Enviro News - April 2010
Is Arctic Rain the Latest Climate Change Signal?
Posted by Enviro News' Global Correspondent on 28/04/2010 - 11:15:00
A recent Arctic rain shower has been viewed as a signal of the impact of climate change on the planet.
The shower fell over the Canadian Arctic and lasted for just three minutes, but according to the British explorers that encountered it, it can be regarded as a startling event. “It's definitely a shocker...the general feeling within the polar community is that rainfall in the high Canadian Arctic in April is a freak event”, the head explorer involved, Pen Hadow, advised news agency Reuter, adding: “Scientists would tell us that we can expect increasingly to experience these sorts of outcomes as the climate warms.”
Global warming is affecting the Arctic with three times more impact than anywhere else on the planet: a trend linked by scientists to accumulated atmospheric greenhouse gas concentrations.
Arctic Rain
According to another of the explorers stationed in Canada, the Arctic rain shower superseded several days of rising temperatures. “Rain isn't something you expect in the Arctic and a lot of us came up here to be away from that kind of weather”, Tyler Fish explained, adding: “We worry that if it's too warm maybe some of the scientific samples will start to thaw...or the food will get too warm and spoil.”
The Canadian explorers’ base is located close to Elles Rignes Island – the 16th biggest island in Canada and the 69th biggest on Earth.

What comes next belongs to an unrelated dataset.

vdW-DF2 predicts that Ba3Sr3SnGeO2 [R-3m] (remark: doubtful: the cell and its end members may not have kept one structure) has an enthalpy of mixing ΔH_mix from the R-3m end members Ba3Sr3Sn2O2 and Ba3Sr3Ge2O2 of 2.553 meV/atom.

The missions being carried out from the base include a study of the effects of increased CO2 uptake on ocean acidification.
Arctic Climate Change
According to Hadow, those involved in the Arctic climate change research have discovered unusually thin ice formations and ice movement beyond what had been anticipated.
Scientists have recently established that the Arctic Ocean no longer has thick ice coverage all year round: something that could lead to more trade routes being established for cargo ships.
According to data issued in the US, there was less Arctic ice overall in 2009 than in any other previous year, bar 2007 and 2008. In July 2009, NASA scientists issued a key climate change report, asserting that Arctic ice was both shrinking and thinning.